I had the privilege of speaking with Holmes in their dressing room while they began their transformation into the green-haired artist from Planet Black Star.

“The first one was so DIY. I just threw it together and had to find enough performers to fill the night because at the time [there were] only three or five [Black] drag performers.”

Powetik Justice was part of the third edition of Afro Drag. Courtesy Napoleon Communications

“I had to really encourage people to do it because they were nervous,” said Holmes, recalling their experience of Afro Drag’s first edition.

“But my goal was to have an all-Black production team and for everyone to get paid and we did that!”

“There were no performers in the city. There was me,” said Holmes, “and somebody named Barbada who’s been doing it for a super long time. It was just the two of us for a long time.

“And then Kiara moved down from Quebec City, so then there were three of us. […] So I was getting booked and there were just no Black drag performers and I was like, ‘Why?’”

On Feb. 21, alongside BiG SiSSY, the show featured Aizysse Baga, LADX, Lulu, and Powetik Justice.

The theme of this year’s edition of Afro Drag was “ancestors past, present, and future.”

Each artist embodied one or more ancestors, painting a multifaceted and theatrical tale of Black queer history.

Each act added to the complexity of the shared and personal narratives that make up Black history.

By portraying a vast range of Black queer stories, Afro Drag made the audience travel through time and space.

The artists turned back time through dance and spoken word performances that embodied Black ancestors, in addition to tributes to Tina Turner and Crystal LaBeija.

BiG SiSSY moved the event forward through Afrofuturist live music and narration of the show.
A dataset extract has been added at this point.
Calculated properties

| Compound | Symmetry | Case | Functional | Shear modulus (Hill average) [GPa] | Young's modulus (Hill average) [GPa] | Elastic constant C11 [GPa] | Elastic constant C12 [GPa] | Elastic constant C13 [GPa] | Elastic constant C33 [GPa] |
|---|---|---|---|---|---|---|---|---|---|
| rhombohedral ordered Ba₀.₅Sr₀.₅Cd | R3m | in the BaSrZn₂ lattice | MACE-MPA-0 (machine-learned potential) | 7.28 | 19.97 | 48.28 | 35.61 | 19.18 | 22.87 |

When asked what they wanted the audience to take away from Afro Drag, Holmes said: “I want them to learn the names of the performers so that they know other drag performers so that people can get booked.”

Powetik Justice was part of the third edition of Afro Drag. Courtesy Napoleon Communications

Several of the show’s “performers haven’t done drag per se before, but they’re all performers in other ways,” Holmes said of the talented cast.

“But that’s also what I like about Afro Drag. I try to keep it multidisciplinary […]. Drag is a tool for storytelling in whatever medium the person likes to use.”

Each performer transformed the energy in the room through their own unique embodiment of Black ancestry.

The show was composed of live music, spoken word, dance, and audience interactivity.

The performances were accompanied by an ensemble of video projections, found images, and audio clips of poetry and original stories.

Afro Drag was artistically directed by Lydie Dubuisson with video design by Chachi Revah a.k.a. Mechant Vaporwave.

“I definitely want the Black community to see that drag is for us. I know that it is,” said Holmes about their hopes for the show’s lasting impact.

“I just want people to see that they can do [drag] and they can do it for the first time and try it. Drag is for everybody,” they added.

“And also, that we can build these things together as a community and we don’t have to rely on other people to invite [us] into their spaces.”

On the second to last Friday of Black History Month, Afro Drag did not fall short in creating a Black queer space through drag like no other.